▸ **WHAT TO DO**: Reproduce all the data, character for character.

▸ **RECORDED INFORMATION**:
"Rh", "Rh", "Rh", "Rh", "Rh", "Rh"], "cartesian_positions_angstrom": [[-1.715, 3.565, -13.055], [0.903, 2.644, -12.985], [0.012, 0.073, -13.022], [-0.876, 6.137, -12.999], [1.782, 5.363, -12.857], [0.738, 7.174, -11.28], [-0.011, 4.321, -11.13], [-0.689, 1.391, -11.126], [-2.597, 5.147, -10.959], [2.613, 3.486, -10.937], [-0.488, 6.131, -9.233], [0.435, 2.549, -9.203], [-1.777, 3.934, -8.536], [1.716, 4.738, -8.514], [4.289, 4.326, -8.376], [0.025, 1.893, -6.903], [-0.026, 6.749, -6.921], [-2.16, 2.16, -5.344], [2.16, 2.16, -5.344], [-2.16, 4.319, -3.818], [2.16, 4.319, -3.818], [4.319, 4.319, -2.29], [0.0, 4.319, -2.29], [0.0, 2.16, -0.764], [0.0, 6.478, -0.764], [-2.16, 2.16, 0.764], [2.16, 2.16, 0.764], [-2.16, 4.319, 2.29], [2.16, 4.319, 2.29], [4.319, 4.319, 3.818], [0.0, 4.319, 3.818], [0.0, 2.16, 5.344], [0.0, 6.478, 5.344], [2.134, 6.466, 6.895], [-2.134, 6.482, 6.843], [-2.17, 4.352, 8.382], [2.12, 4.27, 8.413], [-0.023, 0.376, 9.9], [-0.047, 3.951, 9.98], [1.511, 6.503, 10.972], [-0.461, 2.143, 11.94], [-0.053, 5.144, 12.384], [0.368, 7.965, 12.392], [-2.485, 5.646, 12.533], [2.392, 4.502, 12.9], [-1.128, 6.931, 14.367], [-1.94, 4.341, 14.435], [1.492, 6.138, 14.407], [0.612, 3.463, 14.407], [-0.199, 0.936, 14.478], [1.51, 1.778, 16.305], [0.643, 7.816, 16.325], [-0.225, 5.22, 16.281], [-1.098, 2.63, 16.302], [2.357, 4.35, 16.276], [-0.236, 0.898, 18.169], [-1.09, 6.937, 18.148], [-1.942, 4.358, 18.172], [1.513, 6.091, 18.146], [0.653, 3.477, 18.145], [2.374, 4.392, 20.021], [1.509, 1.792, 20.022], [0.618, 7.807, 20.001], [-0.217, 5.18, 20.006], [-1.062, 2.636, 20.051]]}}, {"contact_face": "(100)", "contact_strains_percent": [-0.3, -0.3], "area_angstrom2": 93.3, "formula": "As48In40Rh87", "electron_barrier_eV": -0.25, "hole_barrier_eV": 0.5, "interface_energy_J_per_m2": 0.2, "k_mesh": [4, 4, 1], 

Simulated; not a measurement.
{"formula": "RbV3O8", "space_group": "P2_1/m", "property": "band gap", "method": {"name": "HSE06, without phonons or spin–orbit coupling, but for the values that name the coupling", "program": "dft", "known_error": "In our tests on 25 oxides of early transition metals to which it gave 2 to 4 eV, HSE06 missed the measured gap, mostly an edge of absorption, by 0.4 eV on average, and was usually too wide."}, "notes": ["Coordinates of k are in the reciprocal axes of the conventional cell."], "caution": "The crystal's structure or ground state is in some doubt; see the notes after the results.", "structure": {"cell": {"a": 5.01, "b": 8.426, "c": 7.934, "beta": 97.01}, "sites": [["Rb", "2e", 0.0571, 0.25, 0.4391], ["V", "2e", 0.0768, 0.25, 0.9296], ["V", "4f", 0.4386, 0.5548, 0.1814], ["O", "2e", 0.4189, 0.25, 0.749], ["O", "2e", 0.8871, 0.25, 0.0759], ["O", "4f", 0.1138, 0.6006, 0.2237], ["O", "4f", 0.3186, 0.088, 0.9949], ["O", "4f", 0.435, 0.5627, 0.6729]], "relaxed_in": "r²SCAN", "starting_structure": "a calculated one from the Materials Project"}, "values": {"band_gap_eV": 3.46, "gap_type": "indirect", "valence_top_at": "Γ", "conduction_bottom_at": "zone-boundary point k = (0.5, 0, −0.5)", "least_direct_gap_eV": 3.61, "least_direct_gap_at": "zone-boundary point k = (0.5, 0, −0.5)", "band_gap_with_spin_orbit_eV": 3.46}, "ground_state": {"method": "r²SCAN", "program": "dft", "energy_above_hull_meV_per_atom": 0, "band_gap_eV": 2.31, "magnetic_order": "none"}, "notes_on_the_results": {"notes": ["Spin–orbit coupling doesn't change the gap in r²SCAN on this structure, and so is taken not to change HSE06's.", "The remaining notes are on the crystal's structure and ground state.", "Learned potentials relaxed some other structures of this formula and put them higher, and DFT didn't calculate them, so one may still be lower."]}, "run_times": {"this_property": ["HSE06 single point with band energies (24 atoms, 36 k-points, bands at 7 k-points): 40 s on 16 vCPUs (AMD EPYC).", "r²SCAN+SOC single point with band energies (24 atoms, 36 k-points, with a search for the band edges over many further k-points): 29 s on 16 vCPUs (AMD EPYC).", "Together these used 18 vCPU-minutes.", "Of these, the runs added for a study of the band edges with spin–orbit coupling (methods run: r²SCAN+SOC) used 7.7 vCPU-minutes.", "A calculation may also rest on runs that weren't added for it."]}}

▸ **ANSWER TO THE PROBLEM**:
"Rh", "Rh", "Rh", "Rh", "Rh", "Rh"], "cartesian_positions_angstrom": [[-1.715, 3.565, -13.055], [0.903, 2.644, -12.985], [0.012, 0.073, -13.022], [-0.876, 6.137, -12.999], [1.782, 5.363, -12.857], [0.738, 7.174, -11.28], [-0.011, 4.321, -11.13], [-0.689, 1.391, -11.126], [-2.597, 5.147, -10.959], [2.613, 3.486, -10.937], [-0.488, 6.131, -9.233], [0.435, 2.549, -9.203], [-1.777, 3.934, -8.536], [1.716, 4.738, -8.514], [4.289, 4.326, -8.376], [0.025, 1.893, -6.903], [-0.026, 6.749, -6.921], [-2.16, 2.16, -5.344], [2.16, 2.16, -5.344], [-2.16, 4.319, -3.818], [2.16, 4.319, -3.818], [4.319, 4.319, -2.29], [0.0, 4.319, -2.29], [0.0, 2.16, -0.764], [0.0, 6.478, -0.764], [-2.16, 2.16, 0.764], [2.16, 2.16, 0.764], [-2.16, 4.319, 2.29], [2.16, 4.319, 2.29], [4.319, 4.319, 3.818], [0.0, 4.319, 3.818], [0.0, 2.16, 5.344], [0.0, 6.478, 5.344], [2.134, 6.466, 6.895], [-2.134, 6.482, 6.843], [-2.17, 4.352, 8.382], [2.12, 4.27, 8.413], [-0.023, 0.376, 9.9], [-0.047, 3.951, 9.98], [1.511, 6.503, 10.972], [-0.461, 2.143, 11.94], [-0.053, 5.144, 12.384], [0.368, 7.965, 12.392], [-2.485, 5.646, 12.533], [2.392, 4.502, 12.9], [-1.128, 6.931, 14.367], [-1.94, 4.341, 14.435], [1.492, 6.138, 14.407], [0.612, 3.463, 14.407], [-0.199, 0.936, 14.478], [1.51, 1.778, 16.305], [0.643, 7.816, 16.325], [-0.225, 5.22, 16.281], [-1.098, 2.63, 16.302], [2.357, 4.35, 16.276], [-0.236, 0.898, 18.169], [-1.09, 6.937, 18.148], [-1.942, 4.358, 18.172], [1.513, 6.091, 18.146], [0.653, 3.477, 18.145], [2.374, 4.392, 20.021], [1.509, 1.792, 20.022], [0.618, 7.807, 20.001], [-0.217, 5.18, 20.006], [-1.062, 2.636, 20.051]]}}, {"contact_face": "(100)", "contact_strains_percent": [-0.3, -0.3], "area_angstrom2": 93.3, "formula": "As48In40Rh87", "electron_barrier_eV": -0.25, "hole_barrier_eV": 0.5, "interface_energy_J_per_m2": 0.2, "k_mesh": [4, 4, 1], 

Simulated; not a measurement.
{"formula": "RbV3O8", "space_group": "P2_1/m", "property": "band gap", "method": {"name": "HSE06, without phonons or spin–orbit coupling, but for the values that name the coupling", "program": "dft", "known_error": "In our tests on 25 oxides of early transition metals to which it gave 2 to 4 eV, HSE06 missed the measured gap, mostly an edge of absorption, by 0.4 eV on average, and was usually too wide."}, "notes": ["Coordinates of k are in the reciprocal axes of the conventional cell."], "caution": "The crystal's structure or ground state is in some doubt; see the notes after the results.", "structure": {"cell": {"a": 5.01, "b": 8.426, "c": 7.934, "beta": 97.01}, "sites": [["Rb", "2e", 0.0571, 0.25, 0.4391], ["V", "2e", 0.0768, 0.25, 0.9296], ["V", "4f", 0.4386, 0.5548, 0.1814], ["O", "2e", 0.4189, 0.25, 0.749], ["O", "2e", 0.8871, 0.25, 0.0759], ["O", "4f", 0.1138, 0.6006, 0.2237], ["O", "4f", 0.3186, 0.088, 0.9949], ["O", "4f", 0.435, 0.5627, 0.6729]], "relaxed_in": "r²SCAN", "starting_structure": "a calculated one from the Materials Project"}, "values": {"band_gap_eV": 3.46, "gap_type": "indirect", "valence_top_at": "Γ", "conduction_bottom_at": "zone-boundary point k = (0.5, 0, −0.5)", "least_direct_gap_eV": 3.61, "least_direct_gap_at": "zone-boundary point k = (0.5, 0, −0.5)", "band_gap_with_spin_orbit_eV": 3.46}, "ground_state": {"method": "r²SCAN", "program": "dft", "energy_above_hull_meV_per_atom": 0, "band_gap_eV": 2.31, "magnetic_order": "none"}, "notes_on_the_results": {"notes": ["Spin–orbit coupling doesn't change the gap in r²SCAN on this structure, and so is taken not to change HSE06's.", "The remaining notes are on the crystal's structure and ground state.", "Learned potentials relaxed some other structures of this formula and put them higher, and DFT didn't calculate them, so one may still be lower."]}, "run_times": {"this_property": ["HSE06 single point with band energies (24 atoms, 36 k-points, bands at 7 k-points): 40 s on 16 vCPUs (AMD EPYC).", "r²SCAN+SOC single point with band energies (24 atoms, 36 k-points, with a search for the band edges over many further k-points): 29 s on 16 vCPUs (AMD EPYC).", "Together these used 18 vCPU-minutes.", "Of these, the runs added for a study of the band edges with spin–orbit coupling (methods run: r²SCAN+SOC) used 7.7 vCPU-minutes.", "A calculation may also rest on runs that weren't added for it."]}}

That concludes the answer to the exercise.